Before I get into Leninade, I do want to give a shout out to Caroline and Ryan Lober-Huston, Michael's sister and brother-in-law, who not only indulge me in my bottle cap obsession, but also drove Michael and I around St. Louis looking for sodas and beers, and didn't make fun of me (too much) when I bought 13-20 individual sodas at Straub's Grocery Store (see above). And then they helped me drink them so that I didn't have to take them on the plane with me. [Bottle caps are much easier to carry on a flight than full glass bottles of soda!]
OK, back to Leninade. The bottle cap is admittedly cool. It did get a bit mangled when I took it off the bottle (this totally should have been a twist off. Why wasn't it?!). And how come no one got me a decent bottle opener for xmas? Ah well. But, the cap pales in comparison to the bottle, with what I think might have the coolest phrases ever:
- Get hammered & Sickled!
- Join the Party!
- A Taste Worth Standing in line for!
- Drink Comrade! Drink! It's This or the Gulag!

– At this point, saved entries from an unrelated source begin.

At the MS-B86bl level, an orthorhombic Au$_{3}$Al$_{2}$(100) slab [Pnma] (17.9 Å thick film) shows a work function of 4.27 eV.
According to vdW-DF-cx, a tetragonal Pd$_{7}$In(100) slab [I4/mmm] (5.9 Å thick film) (remark: doubtful: it includes the strain energy of another functional's geometry) has a surface energy of 1.96 J/m2.
According to HSE06, the (10-10) surface of LaRh2 [P63/mmc] (4.6 Å film) has a work function of 2.52 eV.
According to SevenNet-0 (machine-learned potential), orthorhombic Rb$_{2}$PdO$_{2}$ [Cmc2$_{1}$] has a volume of 19.6 Å³/atom.
At the r2SCAN level, a monoclinic PdAuAg(100) slab [C2] (4.6 Å thick film) shows a density of states within about 0.2 eV of the Fermi level of 0.396 states/eV per atom.
According to LDA (VWN), a germanium-for-tin substitution in tetragonal MnCo$_{2}$Sn [P4/mmm] (doped with 25% germanium) has a density of states within about 0.4 eV of the Fermi level of 0.601 states/eV per atom, a spin polarisation near the Fermi level of 24.58 %, a net spin moment of the cell of 19.89 μB and a largest spin moment on one atom of 3.038 μB.
At the SG4 level, a tellurium-for-selenium substitution (site 3 of 4) in triclinic AuPSe$_{4}$ [P-1] (1 out of 24) (remark: doubtful: it includes the strain energy of another functional's geometry) shows a substitution energy of 0.32 eV.
At the PBEsol level, a monoclinic CoFe$_{2}$Se$_{4}$(010) slab [C2/m] (3.5 Å thick film) (remark: doubtful) shows a mean distance to the nearest neighbour of 2.271 Å, a distance between the film's outermost nuclei of 2.448 Å and a shortest distance between two atoms of 2.268 Å.
At the PBEsol level, a (010) film of PtCoGe (about 9 Å thick (on the ordered crystal's own axes), with Ru for the outermost Co) shows a density of states within about 0.2 eV of the Fermi level of 0.954 states/eV per atom, a spin polarisation near the Fermi level of -27.03 % and a largest spin moment on one atom of 0.529 μB.
According to PET-MAD-S 1.6+D3(BJ) (machine-learned potential), tetragonal SrBe$_{2}$P$_{2}$ [I4/mmm] has a bulk modulus of 74 GPa.
At the HSE06 level, a neutral boron-site vacancy in tetragonal B$_{4}$PAsSb$_{2}$ [I-42m] (pure-element reservoirs, 32-atom supercell) (remark: doubtful: it includes the strain energy of another functional's geometry) shows a formation energy of 1.78 eV.
According to PBEsol+DMFT, trigonal TaMoC$_{2}$ [P-3m1] has a largest lasting moment of a d shell in the paramagnet of 0.174 μB and a largest instantaneous moment of a d shell of 1.741 μB.
According to LDA, a (001) film of CaTiF6 (about 8 Å thick, with Cl for the outermost F) has an ionization energy of 8.34 eV.
According to HSEsol, a triclinic Ag$_{2}$PdCoF$_{6}$(110) slab [P-1] (12.8 Å thick film) has an electron affinity of 5.68 eV.
At the PBEsol level, tetragonal Ca$_{2}$Au$_{2}$Zn [P4/mbm] shows a volume of 22.6 Å³/atom.
According to HSE06, Al substituting for Co in L12 TaCo3 [Pm-3m] (1 in 24) has a density of states within about 0.4 eV of the Fermi level of 0.337 states/eV per atom.
According to vdW-DF3-opt1, RbK2I3 [#71] has a formation energy of -1.78 eV/atom.
At the r2SCAN+SOC level, a neutral interstitial fluorine atom in orthorhombic ordered ZrW$_{0.5}$Mo$_{0.5}$S$_{4}$ [Pmm2] (pure-element reservoirs, 24-atom supercell) (remark: doubtful: it includes the strain energy of another functional's geometry) shows a formation energy of -1.52 eV.
At the HSE06 level, a tetragonal Cs$_{2}$SbOF$_{5}$(100) slab [I4mm] (6.3 Å thick film) shows a surface energy of 0.10 J/m2.
At the HSE06 level, a 2D slab of Na$_{2}$HfI$_{6}$ shows an electron affinity of 3.79 eV.
According to PBEsol, Sr3PbO4 [Pm-3m] has a volume of 16.9 Å³/atom.
At the HSE06 level, K2HfF6 [P-62m] (remark: doubtful: it includes the strain energy of another functional's geometry) shows a formation energy of -3.53 eV/atom.
According to HSE06, a L21 NbCo$_{2}$Ga(110) slab (8.3 Å thick film) has a density of states within about 0.2 eV of the Fermi level of 0.371 states/eV per atom, a spin polarisation near the Fermi level of 19.91 % and a largest spin moment on one atom of 1.642 μB.
At the HSE06 level, an orthorhombic ZrPdSn(001) slab [Pnma] (11.8 Å thick film) shows a theoretical band gap of 0.00 eV.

- Beware the Repressed Communist Party Animal Who is Really a Proletarian in Denial Masquerading as a Bourgeois Cold War Monger!
There are more -- I don't know how they fit them all on the bottle -- but it's worth buying one just to chuckle while you sip your delicious lemonade. And just to prove how awesome the bottle is, it survived the move. Michael will tell you how much I threw away, and I just couldn't bear to part with this silly bottle and its funny phrases.